• **To do**
Everything from the line containing "trigonal AlGa2In3As3N3 &" through the line containing "monoclinic Ti3HfS2O6 &" in the listing below should be copied exactly, and nothing more.
-.-.-
N vacancy near the interface of SiO2 on Si3N4, distance to interface 2 = 6.2 Å, in a-Si3N4, Si coordination number 3 / hybrid DFT (HSE06) (remark: one site in one model) / total spin magnetisation in charge state +1: 0.00 μ_B / d_min(Si–Si) across the vacancy, q = +1: 2.82 Å
thermal ALD of Rh on Rh(111) from Rh(CH2CHCH2)3, then (CH3)3CNH2, doses: 10 Pa for 2 s then 100 Pa for 10 s, with 5 s purges / a mean-field microkinetic model on RPBE//rev-vdW-DF2 (worse than guessing on published processes) (remark: this model missed its lab check; the model has no sink for the precursor's carbon, so any that stays limits growth; no growth of Rh, with solid C favoured; that may be false, as this functional puts deposition too far uphill) / net growth per cycle of rhodium at a deposition temperature of 400 °C: 0.00 atoms/nm²
CO adsorbed on Ru(10-15) precovered with 14.8 O per nm², 1.35 nm² cell / RPBE//rev-vdW-DF2 (remark: the same calculation in rev-vdW-DF2 missed its lab check on clean surfaces; the search may have missed a lower arrangement of the layer) / adsorption energy E_ads (negative = bound): -0.58 eV / coverage-induced change in adsorption energy from the clean surface (positive if weaker): 0.84 eV
pair of neutral Pb and Bi atoms in vacuum, lowest state identified, atoms colliding head-on, vs. initial relative kinetic energy / scalar-relativistic CCSD(T) (remark: not checked against measurements) / classical turning point at 300 eV: 1.095 Å
α-Al2O3 (R-3c, #167), Si on the O site (Si_{O}), defect charge +4, off-center Si resembling an interstitial next to a vacancy, scattering by free carriers excluded, mean over crystal directions / PBEsol (partly with r²SCAN force constants) + T-matrix and Boltzmann transport (remark: the same calculation in r2SCAN missed its lab check on dopants that give free carriers; the defect's scattering is probably a little low) / 300 K lattice thermal conductivity at a defect density of 1E17 cm-3: 36.4 W/(m K) / phononic thermal conductivity at 300 K with 1 × 10¹⁸ defects per cubic centimeter: 36.2 W/(m K) / k_L (300 K, defect conc. 1e19 cm⁻³): 33.9 W/(m K) / 300 K lattice thermal conductivity at a defect density of 1E20 cm-3: 23.3 W/(m K) / k_L (300 K, defect conc. 1e21 cm⁻³): 10.7 W/(m K)
Mn(MeCp)(CO)3 adsorbed on α-cristobalite SiO2(101) with 4.9 single silanols per nm², molecular adsorption, coverage 0.61 nm⁻² / HSE06-D3//r²SCAN+rVV10 (remark: the same calculation in r2SCAN+rVV10 missed its lab check) / adsorption energy (negative if bound): -0.77 eV
AlCp adsorbed on Al-terminated RuAl(100) / rev-vdW-DF2 / shortest bond from adsorbate Al to surface Al: 2.66 Å / longest Al-C bond length in the adsorbate: 2.32 Å / C–C bond length in the adsorbate: 1.42 Å
cyclo[CH(SiI3)CHCHCHCH] adsorbed on Si-terminated C49-TiSi2(021) (axes a < c < b) / r²SCAN+rVV10//rev-vdW-DF2 (remark: the same calculation in rev-vdW-DF2 missed its lab check on binding energies) / harmonic ΔG_ads at 200 °C, 10 Pa: 0.06 eV / harmonic ΔG_ads at 300 °C, 10 Pa: 0.38 eV / harmonic ΔG_ads at 400 °C, 10 Pa: 0.71 eV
Computed values

compound & symmetry & method & remark & volume [Å³ per atom] & experiment \\
\hline
rhombohedral Al2GaIn2As5 & R3m & PBEsol & - & 24.9 & - \\
trigonal Cd2SrPSb & P3m1 & PBEsol & - & 26.4 & - \\
B1 calcium monosulfide & - & AM05 & - & 22.6 & volume 23.03 Å³/atom (diffraction) \\
monoclinic Ni2Fe5 & C2/m & MACE-MPA-0 (machine-learned potential) & - & 11.6 & - \\
trigonal AlGa2In3As3N3 & P3m1 & PBEsol & - & 18.8 & - \\
YLuO3 & R3c & PBE & - & 14.1 & - \\
orthorhombic AgSi4 & Fmmm & MACE-MPA-0 (machine-learned potential) & doubtful: it relaxed to a cell whose proportions differ from the given one's by over 8% & 18.0 & - \\
orthorhombic W5Ta3 & Pmmm & r²SCAN & - & 16.6 & - \\
monoclinic Sn4S5Se3 & Cm & SevenNet-l3i5 (machine-learned potential) & - & 26.0 & - \\
trigonal Bi2SrO6 & P-31m & r2SCAN+rVV10 & - & 15.8 & volume 15.77 Å³/atom (diffraction) \\
CrSe & P63/mmc & PBEsol & not the ground state & 16.9 & volume 17.69 Å³/atom (diffraction) \\
monoclinic In4Se3S & Pm & PET-MAD-S 1.6+D3(BJ) (machine-learned potential) & - & 25.9 & - \\
rhombohedral TaSiC2 & R3m & PBEsol & - & 12.1 & - \\
monoclinic CdZnMgO3 & Cm & r²SCAN & - & 13.2 & - \\
triclinic Li2AsPSe4 & P1 & PW91 & - & 22.2 & - \\
cubic CdZn3Te4 & P-43m & bond-order (force field) & - & 29.0 & - \\
monoclinic Ga3In2P5 & Cm & PBE & - & 22.9 & - \\
monoclinic BiSbSeTe2 & P21/m & SevenNet-0+D3(BJ) (machine-learned potential) & - & 30.7 & - \\
CsCl-type MnNi & - & SevenNet-l3i5 (machine-learned potential) & - & 12.4 & volume 13.23 Å³/atom (diffraction) \\
tetragonal CuAgCo2 & P4mm & MACE-MPA-0 (machine-learned potential) & - & 13.1 & - \\
orthorhombic NiSb2 (nickel diantimonide) & Pnnm & PBEsol & - & 20.6 & volume 19.00 Å³/atom (diffraction) \\
orthorhombic MoTaZr & Cmmm & SevenNet-l3i5 (machine-learned potential) & - & 18.8 & - \\
hexagonal CoMn & P-6m2 & PBEsol & - & 10.0 & - \\
trigonal AlInPAs & P3m1 & GFN1-xTB (tight binding) & - & 23.6 & - \\
tetragonal Zn6S5Se & P-4m2 & Stillinger-Weber (force field) & - & 20.3 & - \\
trigonal Zn2MgO3 & P31m & PBEsol & - & 11.9 & - \\
monoclinic Ti3HfS2O6 & C2/m & PBE & - & 13.0 & - \\
BiSb3SeTe5 & Cm & PBE & - & 34.0 & - \\
CaBe2As2 & P-3m1 & PBEsol & - & 17.4 & - \\
orthorhombic Sn3PbO4 & Pmm2 & revPBE+D3(BJ) & - & 18.3 & - \\
hexagonal FeScLa2O6 & P-6m2 & PBE & not the ground state & 14.8 & - \\
orthorhombic SnSiO4 & Pmmm & rigid-ion Morse (force field) & - & 10.2 & - \\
-.-.-
• **Answer box**
trigonal AlGa2In3As3N3 & P3m1 & PBEsol & - & 18.8 & - \\
YLuO3 & R3c & PBE & - & 14.1 & - \\
orthorhombic AgSi4 & Fmmm & MACE-MPA-0 (machine-learned potential) & doubtful: it relaxed to a cell whose proportions differ from the given one's by over 8% & 18.0 & - \\
orthorhombic W5Ta3 & Pmmm & r²SCAN & - & 16.6 & - \\
monoclinic Sn4S5Se3 & Cm & SevenNet-l3i5 (machine-learned potential) & - & 26.0 & - \\
trigonal Bi2SrO6 & P-31m & r2SCAN+rVV10 & - & 15.8 & volume 15.77 Å³/atom (diffraction) \\
CrSe & P63/mmc & PBEsol & not the ground state & 16.9 & volume 17.69 Å³/atom (diffraction) \\
monoclinic In4Se3S & Pm & PET-MAD-S 1.6+D3(BJ) (machine-learned potential) & - & 25.9 & - \\
rhombohedral TaSiC2 & R3m & PBEsol & - & 12.1 & - \\
monoclinic CdZnMgO3 & Cm & r²SCAN & - & 13.2 & - \\
triclinic Li2AsPSe4 & P1 & PW91 & - & 22.2 & - \\
cubic CdZn3Te4 & P-43m & bond-order (force field) & - & 29.0 & - \\
monoclinic Ga3In2P5 & Cm & PBE & - & 22.9 & - \\
monoclinic BiSbSeTe2 & P21/m & SevenNet-0+D3(BJ) (machine-learned potential) & - & 30.7 & - \\
CsCl-type MnNi & - & SevenNet-l3i5 (machine-learned potential) & - & 12.4 & volume 13.23 Å³/atom (diffraction) \\
tetragonal CuAgCo2 & P4mm & MACE-MPA-0 (machine-learned potential) & - & 13.1 & - \\
orthorhombic NiSb2 (nickel diantimonide) & Pnnm & PBEsol & - & 20.6 & volume 19.00 Å³/atom (diffraction) \\
orthorhombic MoTaZr & Cmmm & SevenNet-l3i5 (machine-learned potential) & - & 18.8 & - \\
hexagonal CoMn & P-6m2 & PBEsol & - & 10.0 & - \\
trigonal AlInPAs & P3m1 & GFN1-xTB (tight binding) & - & 23.6 & - \\
tetragonal Zn6S5Se & P-4m2 & Stillinger-Weber (force field) & - & 20.3 & - \\
trigonal Zn2MgO3 & P31m & PBEsol & - & 11.9 & - \\
monoclinic Ti3HfS2O6 & C2/m & PBE & - & 13.0 & - \\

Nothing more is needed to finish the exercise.